The year’s worst video game writing

When I think of bad video game dialogue, I’m reminded of this tweet: the thinly veiled exposition, the personality quirks as a stand-in for actual characterization, the stilted and strangely paced delivery. Basically, this is the way no person speaks or has ever spoken.

And yet, in most video games, this is how every character comes across, like an alien figuring out how to sound like a human in real time. It’s so pervasive that you learn to live with it — or you press X to skip ahead.

But what gets me are the games where the bad writing is completely unnecessary. This year, I’m thinking of a couple of games specifically: two where I loved actually playing them, until the moments where they forced me to sit and listen to atrocious dialogue for no reason.

I’m going to pick on Neon White, which is still a very good game that I would recommend. It’s a first-person speedrunner with clever level design — a combination of readable elements and mechanics that make parkouring across the map intuitive and satisfying. I’m neither a twitchy perfectionist nor a completionist, but the game compelled me to shave milliseconds off of my time. (A sneaky leaderboard shows you scores from your friends, and I suddenly became very competitive with Jay.)

But everything comes to a halt as soon as you finish each series of stages. Suddenly, there is a bewildering amount of plot and a bizarre cast of characters screeching at you about… nothing. Here is some actual dialogue:

Neon White: I feel the strongest connection to you…

Neon Red: …

Neon White: [internal monologue] Dammit White! Why would you say something so lame to a girl?

This is just a snippet — the whole scene is two and a half minutes long, complete with lazy innuendo about a character’s “measurements.” For a game about speed and rigor, it’s strange that Neon White bogs itself down with a whole lot of between-level filler. The characters are cloying and horny; the plot is a total distraction.

You could call it camp or you could recognize it for what it is: cringe

Even weirder, the game knows what it’s doing.

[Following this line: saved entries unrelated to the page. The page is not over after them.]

{"formula": "MgPtTe2Br2", "sg": "P-3m1", "xc": "r2SCAN+rVV10", "crystallographic density D_x [g/cm^3]": 6.27, "formation energy with respect to competing phases [meV/atom]": 33, "atomisation energy per atom [eV atom⁻¹]": 3.69}
{"formula": "monoclinic sodium chromium fluoride (Na2CrF4)", "sg": "P21/c, monoclinic", "xc": "r2SCAN+U+rVV10", "crystallographic density D_x [g/cm^3]": 3.33, "formation energy with respect to competing phases [meV/atom]": 71}
{"formula": "orthorhombic URhPtGaSi", "sg": "Cmme, orthorhombic", "xc": "r2SCAN", "crystallographic density D_x [g/cm^3]": 11.77, "formation energy with respect to competing phases [meV/atom]": 143, "atomisation energy per atom [eV atom⁻¹]": 5.62, "DOS at E_F [per eV per atom]": 0.67}
{"formula": "tetragonal Li6Cd5Se6S2", "sg": "P-4m2, tetragonal", "xc": "r2SCAN", "crystallographic density D_x [g/cm^3]": 4.35, "formation energy with respect to competing phases [meV/atom]": 26, "atomisation energy per atom [eV atom⁻¹]": 2.97}
{"formula": "trigonal gallium chromium selenide (GaCrSe3)", "sg": "P-3m1, trigonal", "xc": "r2SCAN+rVV10", "crystallographic density D_x [g/cm^3]": 5.26, "formation energy with respect to competing phases [meV/atom]": 40, "atomisation energy per atom [eV atom⁻¹]": 3.72}
{"formula": "LaAuTe", "sg": "Pnma", "xc": "r2SCAN", "crystallographic density D_x [g/cm^3]": 8.74, "atomisation energy per atom [eV atom⁻¹]": 4.53}
{"formula": "tetragonal copper manganese tin selenide (CuMn2SnSe4)", "sg": "I-42m, tetragonal", "xc": "PBE", "crystallographic density D_x [g/cm^3]": 4.95, "formation energy with respect to competing phases [meV/atom]": 67, "atomisation energy per atom [eV atom⁻¹]": 3.46, "DOS at E_F [per eV per atom]": 0.51}
{"formula": "tetragonal calcium thorium manganese silicide (Ca2ThMn4Si4)", "sg": "I4mm, tetragonal", "xc": "r2SCAN", "crystallographic density D_x [g/cm^3]": 5.07, "formation energy with respect to competing phases [meV/atom]": 79, "atomisation energy per atom [eV atom⁻¹]": 4.29, "DOS at E_F [per eV per atom]": 0.40}
{"formula": "orthorhombic iron(III) fluoride (FeF3)", "sg": "C2221, orthorhombic", "xc": "r2SCAN+U", "crystallographic density D_x [g/cm^3]": 3.22, "formation energy with respect to competing phases [meV/atom]": 177, "experiment": "FeF3 (D0_12, R-3c): density 3.52 g/cm³"}
{"formula": "tetragonal cadmium sulfate (CdSO4)", "sg": "I41/a, tetragonal", "xc": "r2SCAN", "crystallographic density D_x [g/cm^3]": 5.17, "formation energy with respect to competing phases [meV/atom]": 45, "atomisation energy per atom [eV atom⁻¹]": 4.05, "experiment": "CdSO4 (orthorhombic, Pmn21): density 4.69 g/cm³ (298 K)"}
{"formula": "tetragonal cesium tantalum vanadium oxide (Cs2Ta2VO8)", "sg": "P4bm, tetragonal", "xc": "r2SCAN+U", "crystallographic density D_x [g/cm^3]": 6.64, "formation energy with respect to competing phases [meV/atom]": 193}
{"formula": "orthorhombic La2O3Te", "sg": "Cmm2, orthorhombic", "xc": "r2SCAN+rVV10", "crystallographic density D_x [g/cm^3]": 6.54, "formation energy with respect to competing phases [meV/atom]": 115, "atomisation energy per atom [eV atom⁻¹]": 6.28}
{"formula": "tetragonal NdCuOTe", "sg": "P4/nmm, tetragonal", "xc": "r2SCAN", "crystallographic density D_x [g/cm^3]": 7.35, "formation energy with respect to competing phases [meV/atom]": 22}
{"formula": "trigonal barium antimonate (BaSb2O6)", "sg": "P-31m, trigonal", "xc": "PBE", "crystallographic density D_x [g/cm^3]": 5.39, "formation energy with respect to competing phases [meV/atom]": -179, "atomisation energy per atom [eV atom⁻¹]": 4.75}
{"formula": "orthorhombic zirconium titanium aluminum silicide (Zr2TiAl4Si3)", "sg": "Cmmm, orthorhombic", "xc": "PBE", "crystallographic density D_x [g/cm^3]": 4.20, "atomisation energy per atom [eV atom⁻¹]": 5.03, "DOS at E_F [per eV per atom]": 0.41}
{"formula": "Ag2TeO3", "sg": "P-3", "xc": "PBE", "crystallographic density D_x [g/cm^3]": 6.56, "formation energy with respect to competing phases [meV/atom]": 120, "atomisation energy per atom [eV atom⁻¹]": 3.26}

Simulation summary

formula  space group  system  functional  remark  result  expt.
CdCoF4 (010) surface  Cmmm  13.9 Å thick film  MACE-MPA-0 (machine-learned potential)  -  surface energy 0.41 J/m²  -
wurtzite gallium nitride (11-20) surface  P6_3mc  14.3 Å thick film  SevenNet-l3i5 (machine-learned potential)  -  surface energy 1.58 J/m²  -
ZrO2  Pca21  (100) surface, 5.3 Å film  r2SCAN meta-GGA  -  ionization potential 7.62 eV  -
NiO2  -  neutral Ni vacancy in a sheet, under -1.5% of biaxial strain in its plane, 36-atom cell  DFT (PBEsol)  -  electron affinity 7.76 eV  -
In2Ga3N5  R3m  tin-on-indium substitution (SnIn) (site 1 of 2), x_Sn = 25%  PBE+D3(BJ)  doubtful  net spin moment of the cell 0.101 μB; largest spin moment on one atom 0.032 μB  -
ScTlSe2 (11-20) surface  R-3m  3.9 Å thick film  PET-MAD-S 1.6 (machine-learned potential)  -  surface energy 0.38 J/m²  -
Pb3ZrTi2O9  Cm  nitrogen-on-oxygen substitution (NO) (site 3 of 6), 1 in every 18 substituted  r2SCAN meta-GGA  doubtful: it includes the strain energy of another functional's geometry  substitution energy 5.44 eV  -
MgZnSnGeO6  R3  -  SevenNet-l3i5 (machine-learned potential)  -  energy of formation -1.81 eV per atom  -
rutile germania (100) surface  -  6.6 Å thick film  HSE06 hybrid DFT  -  electron affinity 5.77 eV  -
Ta2GaAg5  P-4m2  -  MACE-MPA-0 (machine-learned potential)  doubtful: the cell and its end members may not have kept one structure  energy of mixing from TaGa3 and TaAg3 in the I4/mmm structure 19.64 meV/atom  -
ferruccite (NaBF4)  Cmcm  (001) surface, 13.7 Å film  HSE06@PBE  -  calculated smallest direct gap 10.34 eV  -
beta-silicon nitride  -  carbon-on-nitrogen substitution (CN) (site 2 of 2), 1 in every 24 substituted  LAK  doubtful: it includes the strain energy of another functional's geometry  substitution energy 3.48 eV  -
KCrS2  R-3m  (11-20) surface, 3.6 Å film  DFT-LDA  -  work function 3.30 eV  -
TiTaGe2Si2  C2  -  WC  -  calculated band gap 0.00 eV  -
Ta  -  (111) film, about 10 Å thick, with Nb for the outermost Ta  r2SCAN meta-GGA  -  density of states within about 0.2 eV of the Fermi level 1.099 states/eV per atom  -
Co2PdNi (110) surface  Pmmm  4.2 Å thick film  r2SCAN meta-GGA  -  work function 4.96 eV  -
TiSSe  P6_3mc  free-standing 2D crystal, 2 monolayers  PBE+D3(BJ)  -  density of states within about 0.2 eV of the Fermi level 0.257 states/eV per atom  -
Li2Te (lithium telluride)  -  slab cut parallel to the (111) plane, ~11 Å thick  PW91+U  -  ionization potential 4.62 eV  -
LaTiGe2  Cmcm  (001) surface, 4.1 Å film  DFT (PBE)  doubtful: it includes the strain energy of another functional's geometry  surface energy 1.22 J/m²  -
LaCuO2  -  slab cut parallel to the (11-20) plane, thickness ≈ 8 Å, In substituted for the outermost La  DFT (PBE)  -  electron affinity 3.75 eV  -
CuPt-ordered AlGaAs2  R3m  (11-20) surface, 8.0 Å film  RPBE+D3  doubtful: it includes the strain energy of another functional's geometry  surface energy 0.84 J/m²  -
ZB indium arsenide (110) surface  -  17.2 Å thick film  HSE06 hybrid DFT  -  ionization potential 5.21 eV  ionisation energy 5.31 eV (single crystal, (110) face, 2.5e+15 carriers per cm³, 300 K, photoelectric emission)
Ba2InBi (110) surface  Amm2  7.2 Å thick film  DFT (PBE)  -  electron affinity 2.58 eV  -
Cd3Zn2S5 (010) surface  Cm  4.0 Å thick film  DFT (PBE)  -  electron affinity 3.74 eV  -
KAuF4 (potassium tetrafluoroaurate)  I4/mcm  selenium-on-fluorine substitution (SeF), 1 in every 16 substituted  DFT (PBE)  -  calculated widest gap near the Fermi level 0.572 eV; calculated gap between filled and empty levels 0.366 eV  -
CoMoGe2 (100) surface  P2_1  14.5 Å thick film  DFT (PBEsol)  -  surface energy 1.82 J/m²  -
HfTi4N5  I4/m  -  MACE-MPA-0 (machine-learned potential)  -  bulk modulus 255 GPa  -
rock-salt SrO  Fm-3m  (001) surface, 15.4 Å film  DFT (PBEsol)  -  ionization potential 3.64 eV  -
Mg2ZnS3 (11-20) surface  P-3m1  9.1 Å thick film  DFT (PBEsol)  -  surface energy 0.92 J/m²  -
CuTaS3 (001) surface  Pnma  5.8 Å thick film  DFT (PBEsol)  -  ionization potential 5.45 eV  -
In2GaAlO6  P-6m2  -  revPBE  -  calculated widest gap near the Fermi level 1.643 eV; calculated gap between filled and empty levels 1.643 eV  -
zincblende boron phosphide (110) surface  -  9.6 Å thick film  DFT (PBE)  -  electron affinity 5.07 eV  -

Neon White’s dialogue deliberately plays up the tropes of anime, everything from exaggerated gestures and loud gasps and guffaws to infantilized voices. And to what end? The game truly has nothing meaningful to say. Neon White is obnoxious for what reason exactly? You could call it camp or you could recognize it for what it is: cringe.

But the worst offender I encountered this year was Marvel’s Midnight Suns. And like Neon White, this is a game I enjoyed a lot when it wasn’t talking at me. Developed by Firaxis Games, Midnight Suns is a blast: a total reinvention of the XCOM formula that the company rebooted a decade ago. But here, the precision and patience of duck-and-cover tactics have been traded for the creativity and risk-taking of a deckbuilder. The result is a surprisingly novel hybrid turn-based strategy / card game.

But everything in Midnight Suns that’s not a battle is a slog. Between missions, you spend your time back at home, chatting up other Marvel superheroes and doing small chores at a base called the Abbey. These light interactions boost your relationships with the characters, making them stronger in upcoming fights. (The mechanics are nakedly unsentimental, considering you are theoretically improving “friendship.”) It’s a gameplay loop that will remind you of Fire Emblem: Three Houses.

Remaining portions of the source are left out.